Lane Kiffin is making all sorts of news after he was fired by Nick Saban even though he quit first. But let's face it, he's gone (to Florida Atlantic) and is old news by now. Instead, let's focus on who's more important at hand -- his successor.
No one has ever faced the unique kind of pressure for Monday night's College Football Playoff championship game that awaits Steve Sarkisian, immediately installed as Alabama's offensive coordinator after Kiffin's exit last Monday. Sark will have less than a week to coach up the Tide's anemic offense to keep up with Clemson's.
So just who is Steve Sarkisian?
That almost seems like a dumb question. He's been the head coach at USC and Washington. He was the offensive coordinator during the Trojans' dynasty run in the 2000s under Pete Carroll. He played quarterback under the legendary LaVell Edwards at BYU. Sark is not exactly an unknown quantity in college football circles.
The problem is that in some ways he's too much like Kiffin, still one of his best pals. He and Kiffin ran the USC offense together under Carroll after Norm Chow's departure. He succeeded Kiffin as the Trojans' head coach. Heck, Al Davis even offered him the Raiders' job first before he turned it down, leading to Kiffin's disastrous 20-game stint in Oakland.

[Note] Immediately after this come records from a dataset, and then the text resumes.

When rhombohedral NaIBr₆ (R3̄) is calculated with HSE06 (remark: doubtful), the reciprocal of the direction-averaged inverse hole effective mass is 3.482 m_0.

{"formula": "Cr4TiC5", "sg": "R-3m", "xc": "HSE06", "V/N [Å^3/atom]": 9.1}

compound & symmetry & case & theory & remark & result \\
\hline
NbP & P$\bar{6}$m2, #187 & (11$\bar{2}$0) surface, 6.6 Å film & LDA & - & electron work function 4.38 eV \\
Ge5SSe2Te2 & Cm & (010) surface, 8.0 Å film & PBEsol & - & specific surface energy 0.29 J m⁻² \\
hcp Rh & P63/mmc & (11-20) surface, 9.5 Å film & LDA & - & density of states N(E) averaged over approximately E$_{F}$ ± 0.2 eV 1.910 states/eV per atom \\
LiRhAl2 & Fm-3m & (110) surface, 6.4 Å film & PBEsol & - & electron work function 4.25 eV \\
Al$_{5}$AgS$_{8}$ & F$\bar{4}$3m, #216 & $\mathrm{V_{S}}^{×}$ (next to 4 Al), 28-atom cell, from the pure elements & r2SCAN+D3(BJ) & doubtful: it includes the strain energy of another functional's geometry & formation energy E$_{f}$ 4.29 eV \\
ordered Zn$_{0.75}$Cd$_{0.25}$Se & P$\bar{4}$3m, #215 & - & r2SCAN & - & mass per unit volume 5.360 g/cm3; average nearest-neighbor distance ⟨d$_{NN}$⟩ 2.487 Å; a-axis length 5.784 Å; average nearest-neighbor distance around Se (CN = 4) 2.506 Å \\
ordered CdS$_{0.25}$Te$_{0.25}$Se$_{0.5}$ & Pm, #6 & - & PBE0 & - & calculated band-gap energy 2.12 eV \\
MoN & P63/mmc & neutral Mo vacancy (site 2 of 2), 32-atom cell, Mo-rich & PBEsol & - & formation energy E$_{f}$ 0.41 eV \\
TiNb3Mo2C3 & P3m1 & - & r2SCAN & - & density of states N(E) averaged over approximately E$_{F}$ ± 0.4 eV 0.490 states/eV per atom \\
Al$_{5}$CoMoTi & P4/mmm, #123 & - & r2SCAN+rVV10 & - & density of states N(E) averaged over approximately E$_{F}$ ± 0.4 eV 0.652 states/eV per atom \\
FeBiLaScO$_{6}$ & R3, #146 & - & r2SCAN & not the ground state & total magnetic moment per atom 0.50 μB/atom \\
ordered Ga$_{0.2}$Al$_{0.8}$As$_{0.8}$Sb$_{0.2}$ & R3m, #160 & - & PBE & - & G$_{Hill}$ 36.78 GPa; VRH-averaged elastic modulus E 91.89 GPa; C$_{11}$ 115.9 GPa; C$_{12}$ 35.80 GPa; C$_{13}$ 29.99 GPa \\
CdBaAsF & P4/nmm, #129 & (100) surface, 4.4 Å film & rSCAN & - & electron affinity (EA) 2.75 eV \\
ZnMn & Pm$\bar{3}$m, #221 & (110) surface, 6.2 Å film & PBEsol & - & density of states N(E) averaged over approximately E$_{F}$ ± 0.2 eV 0.871 states/eV per atom; degree of spin polarisation around E$_{F}$ -55.35 %; largest on-site spin moment 3.373 Bohr magnetons \\
Cu3Zn & R-3m & - & LDA & - & average volume per atom 11.4 Å³ per atom \\
Al$_{3}$PAsSb & P3m1, #156 & (11$\bar{2}$0) surface, 4.1 Å film & PBE & - & calculated lowest direct bandgap 1.960 eV \\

When tricarbonyl(1,3-cyclohexadiene)ruthenium adsorbed on amorphous Si3N4 with 4.3 NH2 and 4.3 NH per nm² (intact molecule, surface coverage 0.86 nm^-2) is calculated with r²SCAN+rVV10 (remark: one small patch, and a learned potential made the glass; the surface is metastable, as it has a lower form), the net charge of the adsorbed species by Bader partitioning is -0.03 e and the vacuum energy level shift on adsorption is 0.60 eV.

Within GGA-PBEsol, chalcopyrite silver aluminum diselenide (I-42d, No. 122) (-2% uniaxial strain along [100]) is found to have a min. optical phonon freq. at Γ (imag. as negative) of 23.31 cm-1.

First-principles data

Formula  Case  Method  Mean bond length ⟨d(Mn–C)⟩ [Å]  Shortest intermolecular d(H···H) [Å]  Closest approach of carbon and hydrogen atoms in different molecules [Å]  Shortest intermolecular d(C···C) [Å]
solid Mn(C14H23)2 (C14H23 has SMILES CC(C)c1cc(C(C)C)c(C(C)C)[cH-]1)  molecular solid crystallizing in P$\bar{1}$, primitive cell containing 1 formula unit  rev-vdW-DF2  2.121  2.28  2.90  3.71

And then he followed Kiffin to Alabama after Sarkisian was unceremoniously dumped by USC midseason in 2015 (just like Kiffin was in 2013) as a result of his drinking problem coming to a head. He was widely seen as Kiffin's eventual successor when he was scooped up by Saban in 2016, and he became just that.
But this is where Sark is different from Kiffin. He's a more sober (pardon the pun) playcaller than his buddy Lane -- at least he will be for Monday night's game. It's something even Kiffin readily acknowledged.
"The best way I would describe it without details is that Sark's personality will work a little bit better than mine with Coach (Saban)," Kiffin said before the Peach Bowl and being prematurely dumped by Saban. "I'm not saying it's a bad thing at all. I would say that Sark just manages people better than I do at times."
This doesn't mean Sarkisian isn't the same offensive coaching mind as Kiffin. It's just that he's more likely to comply with Saban's wishes to be more conservative offensively, more risk-adverse, especially with a freshman quarterback Jalen Hurts who has a severely limited repertoire.
Sarkisian is highly unlikely to do anything razzle dazzle against a Clemson defense that shut out of Ohio State in its semifinal game at the Fiesta Bowl. More likely, he'll hand the ball repeatedly to sophomore running back Bo Scarbrough and use Alabama's stout offensive line as a bludgeon until the Tigers crack.
If the Tide offense simply can't keep up with Deshaun Watson and a Clemson attack that hung 40 points on them in last year's championship game, Sarkisian will get some blame -- but most of the blowback will fall on Saban for making a drastic switch less than a week before the title-game rematch. If Alabama comes away with a victory in any fashion, however, Sarkisian will get his due, given the circumstances.
That'll go a long way toward his rehabilitation, professionally at least, if not personally. Like Kiffin, he had reached the mountaintop of his craft as head coach at USC only to see everything crumble to pieces with an uncertain way back. But again like Kiffin, having been picked up by Saban as a reclamation project, he may be on course for redemption.
Make no mistake, Saban didn't hire Kiffin and Sarkisian as pure charity cases. He knew his offense needs an upgrade and he was able to hire two talented minds back-to-back. Kiffin helped Alabama to three consecutive SEC titles by grooming a new starting quarterback each year. And Sarkisian was paid a mere $35,000 this season as an "analyst" before being summoned to take over for Kiffin.
Thus, Sark has a great opportunity to rebuild his reputation with all eyes on him Monday night. He should thank Saban, but especially his good friend Kiffin, for this unexpected fortune.